I'm not sure why Yale's Intercultural Affairs Committee felt compelled to send an email reminding people to be sensitive in the first place. They note that in the past some students have worn insensitive costumes. Well, welcome to the real world. There will always be insensitive people. That's why it's best that students iron this out for themselves, because this is where the real education here lies, in conflict resolution and learning how to make themselves and their concerns heard with each other--through their student body organizations, editorials in the student paper, or in real-time as the situation arises, contentious though it may be. The school should only intervene if there is an incident that got violent or otherwise destructive and counterproductive.
Our over-structured, and overly-intrusive society can only accommodate so much sensitivity; that is what so many of those who seek to pontificate on this issue don't seem to understand.
Sooner or later, the thought-control apparatus will break down under the weight of its own inertia; common sense will set the new standards, as it always has. Why does any institution need an "Intercultural Affairs Committee" to begin with, save to placate those who dream of sitting in judgment on everybody else?
Last edited by 2nd trick op; 11-09-2015 at 09:34 AM..
OP did not post the response whiched fired up those students.
here it is:
Christakis drew on her experiences as a child development specialist to question whether a university should dictate what students should and shouldn’t wear on Halloween:
"I don’t wish to trivialize genuine concerns about cultural and personal representation, and other challenges to our lived experience in a plural community. I know that many decent people have proposed guidelines on Halloween costumes from a spirit of avoiding hurt and offense. I laud those goals, in theory, as most of us do. But in practice, I wonder if we should reflect more transparently, as a community, on the consequences of an institutional (which is to say: bureaucratic and administrative) exercise of implied control over college students."
In addition to expressing concerns about how policing students’ costumes can limit the exercise of imagination, free speech, and free expression, Christakis asked:
"Is there no room anymore for a child or young person to be a little bit obnoxious… a little bit inappropriate or provocative or, yes, offensive? American universities were once a safe space not only for maturation but also for a certain regressive, or even transgressive, experience; increasingly, it seems, they have become places of censure and prohibition."
I was expecting an authoritative type F-off or Grow Up response from her in the email but instead she wrote them a gentle puff-ball type response[like consoling a child] and they got all fired up.
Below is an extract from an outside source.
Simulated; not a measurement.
{"formula": "CsPuSF2", "space_group": "Cmcm", "property": "plasma frequency and Fermi velocity", "method": {"name": "r²SCAN", "program": "The DFT code and BoltzTraP2 26.3.1", "known_error": "In our tests on 28 metals, its plasma frequencies missed the measured ones by 13% in the median and were mostly too high, most of all in the magnets Fe and FeSn, at 1.7 and 2.6 times the measured."}, "notes": ["BoltzTraP2 interpolated the bands from 15180 irreducible k-points. The sums over the Fermi surface are at 300 K, without spin–orbit coupling. The plasma frequency is Drude's, unscreened. All electrons are taken to have one mean free path λ, which isn't calculated. Correlations that make electrons heavier are left out.", "In reality an actinide's 5f bands are much changed by spin–orbit coupling and by correlation, which are left out, so these figures are only a rough guide wherever those bands reach the Fermi level.", "These are the figures of the magnetic order that is given, and can change much with that order.", "The remaining notes are on the crystal's structure and ground state.", "A partly filled 5f shell has several states in r²SCAN, and a calculation can end in one that is up to 0.1 eV per atom above the lowest, with another gap and another ranking of the magnetic orders.", "r²SCAN can give a metal moments that are too large, or that the real one lacks, and can choose the wrong order."], "caution": "Some of these results are doubtful; see the notes after them.", "structure": {"cell": {"a": 4.033, "b": 15.185, "c": 8.053}, "sites": [["Cs", "4c", 0, 0.2651, 0.25], ["Pu", "4a", 0, 0, 0], ["S", "4c", 0, 0.5151, 0.25], ["F", "8f", 0, 0.1441, 0.5383]], "relaxed_in": "r²SCAN", "starting_structure": "a calculated one from the Alexandria database"}, "values": {"plasma_frequency_eV": 0.3, "rms_fermi_velocity_1e5_m_per_s": 2.6, "resistivity_times_mean_free_path_1e-16_ohm_m2": null, "lowest_plasma_frequency_eV": 0.01, "highest_plasma_frequency_eV": 0.38, "resistivity_times_mean_free_path_along_best_axis_1e-16_ohm_m2": 924, "resistivity_times_mean_free_path_along_worst_axis_1e-16_ohm_m2": null, "spin_polarisation_of_current_percent": 100}, "ground_state": {"method": "r²SCAN", "program": "dft", "energy_above_hull_meV_per_atom": 38, "magnetic_order": "ferromagnetic", "kind_of_order_is_decided_in_this_method": false}, "notes_on_the_results": {"notes": ["The plasma frequency is 0.38 eV along a, 0.37 along c and 0.01 along b, with a root mean square of 0.30.", "The resistivity times λ is 924 × 10⁻¹⁶ Ω m² along a, 962 along c and over 100000 along b, with a harmonic mean of 1400. A product of over 999 isn't given as a value, since it is only rough, and the k-mesh's noise can make it far too low.", "The mean plasma frequency is 0.30 eV for the majority spin and 0.00 eV for the minority spin, which add in squares. In these sums the two spins have 0.01 and 0.00 states per eV and atom. With one relaxation time, the current's spin polarisation is 100%, in favour of the majority spin.", "A plasma frequency under 0.2 eV may be mostly the k-mesh's noise.", "In this method it has few carriers, whose number rests on a slight overlap of the bands, so these figures are only rough.", "The remaining notes are on the crystal's structure and ground state.", "The ground state's moments on plutonium are the spins alone, without the orbital moments that spin–orbit coupling brings. The real moments on plutonium, and their order, may be quite different, or they may vanish.", "The magnetic order is undecided, since the lowest states are too close to rank with confidence.", "r²SCAN puts the filled 5f levels of plutonium too high and the empty ones too low, which can close a gap, and then makes its magnetic order unreliable. Such salts are usually insulators, so the real crystal may well have a gap.", "Spin–orbit coupling takes the ground state's density of states at the Fermi level from 0.02 to 0.22 per eV per atom."]}, "run_times": {"this_property": ["r²SCAN single point with band energies, 36 runs (10 atoms, 160 k-points, spin-polarised): from 29 s (bands at 66 k-points) to 3.7 min (bands at 1,012 k-points) on 16 vCPUs, summing to 81 min.", "BoltzTraP2, band interpolation and Boltzmann transport, 5 runs (10 atoms, 4 bands): from 2 s (66 irreducible k-points) to 36 s (2,680 irreducible k-points) on 4 vCPUs (AMD EPYC), summing to 47 s.", "BoltzTraP2, band interpolation and Boltzmann transport, 2 runs (10 atoms, 4 bands): 3.3 min (7,325 irreducible k-points) and 15 min (15,180 irreducible k-points) on 32 vCPUs.", "Together these used 32 vCPU-hours."]}}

Hopefully these students shape up quickly once they graduate and secure employment.
Perhaps I am being naive, but I agree with her. Essentially any costume can offend someone. Girls dressing up in scantily clad outfits would easily offend the deeply religious as well as many women that believe all that does is perpetuate the belief that women are objects.
There are very few halloween costumes that would be offensive to literally no one. That is what I took away from that email. Not, blackface and dressing up as if you are a racist should be seen as "a child or young person being obnoxious or provocative". How many costumes of priests with little boy dolls popped up everywhere several years ago?